Provide the material again, with every line intact and exact.

→ Data segment
• • •

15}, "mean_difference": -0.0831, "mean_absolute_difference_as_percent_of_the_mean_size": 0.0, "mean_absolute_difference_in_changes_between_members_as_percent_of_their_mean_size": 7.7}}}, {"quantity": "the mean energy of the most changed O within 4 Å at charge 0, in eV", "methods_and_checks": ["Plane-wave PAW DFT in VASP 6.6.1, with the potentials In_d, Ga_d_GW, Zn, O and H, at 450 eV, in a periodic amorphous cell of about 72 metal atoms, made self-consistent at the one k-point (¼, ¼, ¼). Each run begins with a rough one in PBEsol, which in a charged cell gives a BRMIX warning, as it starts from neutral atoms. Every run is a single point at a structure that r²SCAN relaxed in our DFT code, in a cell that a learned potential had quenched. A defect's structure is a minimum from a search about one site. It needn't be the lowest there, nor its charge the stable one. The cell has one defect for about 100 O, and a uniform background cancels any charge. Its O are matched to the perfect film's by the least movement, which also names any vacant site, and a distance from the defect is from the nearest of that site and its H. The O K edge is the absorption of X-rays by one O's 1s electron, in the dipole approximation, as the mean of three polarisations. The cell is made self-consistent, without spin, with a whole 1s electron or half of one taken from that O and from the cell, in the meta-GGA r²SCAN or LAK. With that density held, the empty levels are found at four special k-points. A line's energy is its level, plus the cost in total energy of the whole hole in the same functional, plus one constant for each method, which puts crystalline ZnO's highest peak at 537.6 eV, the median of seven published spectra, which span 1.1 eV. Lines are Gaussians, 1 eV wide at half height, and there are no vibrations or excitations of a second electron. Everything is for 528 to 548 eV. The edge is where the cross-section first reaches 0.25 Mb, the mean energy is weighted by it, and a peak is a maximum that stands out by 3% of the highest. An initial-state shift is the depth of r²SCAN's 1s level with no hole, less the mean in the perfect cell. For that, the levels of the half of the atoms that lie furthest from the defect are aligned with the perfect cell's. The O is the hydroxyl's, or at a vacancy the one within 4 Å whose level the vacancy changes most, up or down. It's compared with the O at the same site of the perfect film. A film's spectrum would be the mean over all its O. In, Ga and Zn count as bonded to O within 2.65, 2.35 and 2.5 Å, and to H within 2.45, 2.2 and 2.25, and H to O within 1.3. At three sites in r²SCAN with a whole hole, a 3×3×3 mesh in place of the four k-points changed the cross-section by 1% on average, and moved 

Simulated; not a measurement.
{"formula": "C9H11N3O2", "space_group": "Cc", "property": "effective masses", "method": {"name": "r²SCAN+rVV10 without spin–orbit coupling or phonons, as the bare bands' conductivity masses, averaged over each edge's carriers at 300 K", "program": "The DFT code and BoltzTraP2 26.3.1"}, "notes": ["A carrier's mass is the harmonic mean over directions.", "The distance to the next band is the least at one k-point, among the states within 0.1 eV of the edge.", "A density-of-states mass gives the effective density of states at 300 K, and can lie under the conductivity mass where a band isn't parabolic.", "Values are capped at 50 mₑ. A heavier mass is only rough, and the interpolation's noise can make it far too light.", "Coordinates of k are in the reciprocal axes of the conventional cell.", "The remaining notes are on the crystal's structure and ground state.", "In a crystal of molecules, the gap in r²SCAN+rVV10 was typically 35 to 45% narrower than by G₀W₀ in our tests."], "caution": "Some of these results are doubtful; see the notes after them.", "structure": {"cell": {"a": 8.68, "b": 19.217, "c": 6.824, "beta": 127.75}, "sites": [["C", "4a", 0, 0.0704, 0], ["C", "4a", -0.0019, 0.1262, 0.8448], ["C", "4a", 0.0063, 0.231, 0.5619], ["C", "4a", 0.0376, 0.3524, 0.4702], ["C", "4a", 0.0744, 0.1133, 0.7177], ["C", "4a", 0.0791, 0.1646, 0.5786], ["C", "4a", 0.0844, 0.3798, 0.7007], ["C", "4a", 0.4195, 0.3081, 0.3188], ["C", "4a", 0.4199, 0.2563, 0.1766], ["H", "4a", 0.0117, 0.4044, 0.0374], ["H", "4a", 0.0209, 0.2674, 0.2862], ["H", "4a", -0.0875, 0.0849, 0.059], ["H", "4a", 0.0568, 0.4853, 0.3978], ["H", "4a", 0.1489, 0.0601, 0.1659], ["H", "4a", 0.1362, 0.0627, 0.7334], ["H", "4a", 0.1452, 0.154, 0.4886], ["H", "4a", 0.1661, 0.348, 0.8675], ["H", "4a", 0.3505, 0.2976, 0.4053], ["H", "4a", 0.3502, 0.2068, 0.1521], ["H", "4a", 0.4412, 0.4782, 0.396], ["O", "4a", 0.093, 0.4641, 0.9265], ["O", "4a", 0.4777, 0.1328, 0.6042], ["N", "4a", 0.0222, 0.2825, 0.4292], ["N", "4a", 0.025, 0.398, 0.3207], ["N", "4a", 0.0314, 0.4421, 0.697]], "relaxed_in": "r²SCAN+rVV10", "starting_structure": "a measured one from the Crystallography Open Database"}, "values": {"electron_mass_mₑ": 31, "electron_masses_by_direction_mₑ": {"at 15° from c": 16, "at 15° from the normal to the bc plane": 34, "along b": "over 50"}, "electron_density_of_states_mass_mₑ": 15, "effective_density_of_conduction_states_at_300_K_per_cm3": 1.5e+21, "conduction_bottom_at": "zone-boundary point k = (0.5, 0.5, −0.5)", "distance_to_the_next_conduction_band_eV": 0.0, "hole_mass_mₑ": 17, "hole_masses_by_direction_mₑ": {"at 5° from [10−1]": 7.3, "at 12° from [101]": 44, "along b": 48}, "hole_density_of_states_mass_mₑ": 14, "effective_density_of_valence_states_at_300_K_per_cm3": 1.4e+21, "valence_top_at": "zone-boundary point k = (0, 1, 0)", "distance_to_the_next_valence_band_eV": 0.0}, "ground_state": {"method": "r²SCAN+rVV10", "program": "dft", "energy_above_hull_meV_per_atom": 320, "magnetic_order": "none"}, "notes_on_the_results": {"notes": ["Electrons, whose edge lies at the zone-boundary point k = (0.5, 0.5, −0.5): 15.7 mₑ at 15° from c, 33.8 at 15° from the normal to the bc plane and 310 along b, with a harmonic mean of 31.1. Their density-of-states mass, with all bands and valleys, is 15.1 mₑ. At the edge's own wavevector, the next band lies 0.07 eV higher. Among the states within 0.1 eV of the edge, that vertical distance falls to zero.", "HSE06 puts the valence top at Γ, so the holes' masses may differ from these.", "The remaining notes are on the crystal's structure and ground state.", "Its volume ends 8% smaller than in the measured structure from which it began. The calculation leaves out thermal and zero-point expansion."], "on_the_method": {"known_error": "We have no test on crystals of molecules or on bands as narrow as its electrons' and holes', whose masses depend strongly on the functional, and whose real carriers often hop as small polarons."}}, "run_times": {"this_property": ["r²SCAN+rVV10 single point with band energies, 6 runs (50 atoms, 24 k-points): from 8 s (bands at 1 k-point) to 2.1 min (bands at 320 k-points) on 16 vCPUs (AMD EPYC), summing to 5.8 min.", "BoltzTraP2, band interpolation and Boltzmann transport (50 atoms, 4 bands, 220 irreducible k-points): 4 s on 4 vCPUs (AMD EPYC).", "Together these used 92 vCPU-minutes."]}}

• • •

→ Response to this exercise
15}, "mean_difference": -0.0831, "mean_absolute_difference_as_percent_of_the_mean_size": 0.0, "mean_absolute_difference_in_changes_between_members_as_percent_of_their_mean_size": 7.7}}}, {"quantity": "the mean energy of the most changed O within 4 Å at charge 0, in eV", "methods_and_checks": ["Plane-wave PAW DFT in VASP 6.6.1, with the potentials In_d, Ga_d_GW, Zn, O and H, at 450 eV, in a periodic amorphous cell of about 72 metal atoms, made self-consistent at the one k-point (¼, ¼, ¼). Each run begins with a rough one in PBEsol, which in a charged cell gives a BRMIX warning, as it starts from neutral atoms. Every run is a single point at a structure that r²SCAN relaxed in our DFT code, in a cell that a learned potential had quenched. A defect's structure is a minimum from a search about one site. It needn't be the lowest there, nor its charge the stable one. The cell has one defect for about 100 O, and a uniform background cancels any charge. Its O are matched to the perfect film's by the least movement, which also names any vacant site, and a distance from the defect is from the nearest of that site and its H. The O K edge is the absorption of X-rays by one O's 1s electron, in the dipole approximation, as the mean of three polarisations. The cell is made self-consistent, without spin, with a whole 1s electron or half of one taken from that O and from the cell, in the meta-GGA r²SCAN or LAK. With that density held, the empty levels are found at four special k-points. A line's energy is its level, plus the cost in total energy of the whole hole in the same functional, plus one constant for each method, which puts crystalline ZnO's highest peak at 537.6 eV, the median of seven published spectra, which span 1.1 eV. Lines are Gaussians, 1 eV wide at half height, and there are no vibrations or excitations of a second electron. Everything is for 528 to 548 eV. The edge is where the cross-section first reaches 0.25 Mb, the mean energy is weighted by it, and a peak is a maximum that stands out by 3% of the highest. An initial-state shift is the depth of r²SCAN's 1s level with no hole, less the mean in the perfect cell. For that, the levels of the half of the atoms that lie furthest from the defect are aligned with the perfect cell's. The O is the hydroxyl's, or at a vacancy the one within 4 Å whose level the vacancy changes most, up or down. It's compared with the O at the same site of the perfect film. A film's spectrum would be the mean over all its O. In, Ga and Zn count as bonded to O within 2.65, 2.35 and 2.5 Å, and to H within 2.45, 2.2 and 2.25, and H to O within 1.3. At three sites in r²SCAN with a whole hole, a 3×3×3 mesh in place of the four k-points changed the cross-section by 1% on average, and moved 

Simulated; not a measurement.
{"formula": "C9H11N3O2", "space_group": "Cc", "property": "effective masses", "method": {"name": "r²SCAN+rVV10 without spin–orbit coupling or phonons, as the bare bands' conductivity masses, averaged over each edge's carriers at 300 K", "program": "The DFT code and BoltzTraP2 26.3.1"}, "notes": ["A carrier's mass is the harmonic mean over directions.", "The distance to the next band is the least at one k-point, among the states within 0.1 eV of the edge.", "A density-of-states mass gives the effective density of states at 300 K, and can lie under the conductivity mass where a band isn't parabolic.", "Values are capped at 50 mₑ. A heavier mass is only rough, and the interpolation's noise can make it far too light.", "Coordinates of k are in the reciprocal axes of the conventional cell.", "The remaining notes are on the crystal's structure and ground state.", "In a crystal of molecules, the gap in r²SCAN+rVV10 was typically 35 to 45% narrower than by G₀W₀ in our tests."], "caution": "Some of these results are doubtful; see the notes after them.", "structure": {"cell": {"a": 8.68, "b": 19.217, "c": 6.824, "beta": 127.75}, "sites": [["C", "4a", 0, 0.0704, 0], ["C", "4a", -0.0019, 0.1262, 0.8448], ["C", "4a", 0.0063, 0.231, 0.5619], ["C", "4a", 0.0376, 0.3524, 0.4702], ["C", "4a", 0.0744, 0.1133, 0.7177], ["C", "4a", 0.0791, 0.1646, 0.5786], ["C", "4a", 0.0844, 0.3798, 0.7007], ["C", "4a", 0.4195, 0.3081, 0.3188], ["C", "4a", 0.4199, 0.2563, 0.1766], ["H", "4a", 0.0117, 0.4044, 0.0374], ["H", "4a", 0.0209, 0.2674, 0.2862], ["H", "4a", -0.0875, 0.0849, 0.059], ["H", "4a", 0.0568, 0.4853, 0.3978], ["H", "4a", 0.1489, 0.0601, 0.1659], ["H", "4a", 0.1362, 0.0627, 0.7334], ["H", "4a", 0.1452, 0.154, 0.4886], ["H", "4a", 0.1661, 0.348, 0.8675], ["H", "4a", 0.3505, 0.2976, 0.4053], ["H", "4a", 0.3502, 0.2068, 0.1521], ["H", "4a", 0.4412, 0.4782, 0.396], ["O", "4a", 0.093, 0.4641, 0.9265], ["O", "4a", 0.4777, 0.1328, 0.6042], ["N", "4a", 0.0222, 0.2825, 0.4292], ["N", "4a", 0.025, 0.398, 0.3207], ["N", "4a", 0.0314, 0.4421, 0.697]], "relaxed_in": "r²SCAN+rVV10", "starting_structure": "a measured one from the Crystallography Open Database"}, "values": {"electron_mass_mₑ": 31, "electron_masses_by_direction_mₑ": {"at 15° from c": 16, "at 15° from the normal to the bc plane": 34, "along b": "over 50"}, "electron_density_of_states_mass_mₑ": 15, "effective_density_of_conduction_states_at_300_K_per_cm3": 1.5e+21, "conduction_bottom_at": "zone-boundary point k = (0.5, 0.5, −0.5)", "distance_to_the_next_conduction_band_eV": 0.0, "hole_mass_mₑ": 17, "hole_masses_by_direction_mₑ": {"at 5° from [10−1]": 7.3, "at 12° from [101]": 44, "along b": 48}, "hole_density_of_states_mass_mₑ": 14, "effective_density_of_valence_states_at_300_K_per_cm3": 1.4e+21, "valence_top_at": "zone-boundary point k = (0, 1, 0)", "distance_to_the_next_valence_band_eV": 0.0}, "ground_state": {"method": "r²SCAN+rVV10", "program": "dft", "energy_above_hull_meV_per_atom": 320, "magnetic_order": "none"}, "notes_on_the_results": {"notes": ["Electrons, whose edge lies at the zone-boundary point k = (0.5, 0.5, −0.5): 15.7 mₑ at 15° from c, 33.8 at 15° from the normal to the bc plane and 310 along b, with a harmonic mean of 31.1. Their density-of-states mass, with all bands and valleys, is 15.1 mₑ. At the edge's own wavevector, the next band lies 0.07 eV higher. Among the states within 0.1 eV of the edge, that vertical distance falls to zero.", "HSE06 puts the valence top at Γ, so the holes' masses may differ from these.", "The remaining notes are on the crystal's structure and ground state.", "Its volume ends 8% smaller than in the measured structure from which it began. The calculation leaves out thermal and zero-point expansion."], "on_the_method": {"known_error": "We have no test on crystals of molecules or on bands as narrow as its electrons' and holes', whose masses depend strongly on the functional, and whose real carriers often hop as small polarons."}}, "run_times": {"this_property": ["r²SCAN+rVV10 single point with band energies, 6 runs (50 atoms, 24 k-points): from 8 s (bands at 1 k-point) to 2.1 min (bands at 320 k-points) on 16 vCPUs (AMD EPYC), summing to 5.8 min.", "BoltzTraP2, band interpolation and Boltzmann transport (50 atoms, 4 bands, 220 irreducible k-points): 4 s on 4 vCPUs (AMD EPYC).", "Together these used 92 vCPU-minutes."]}}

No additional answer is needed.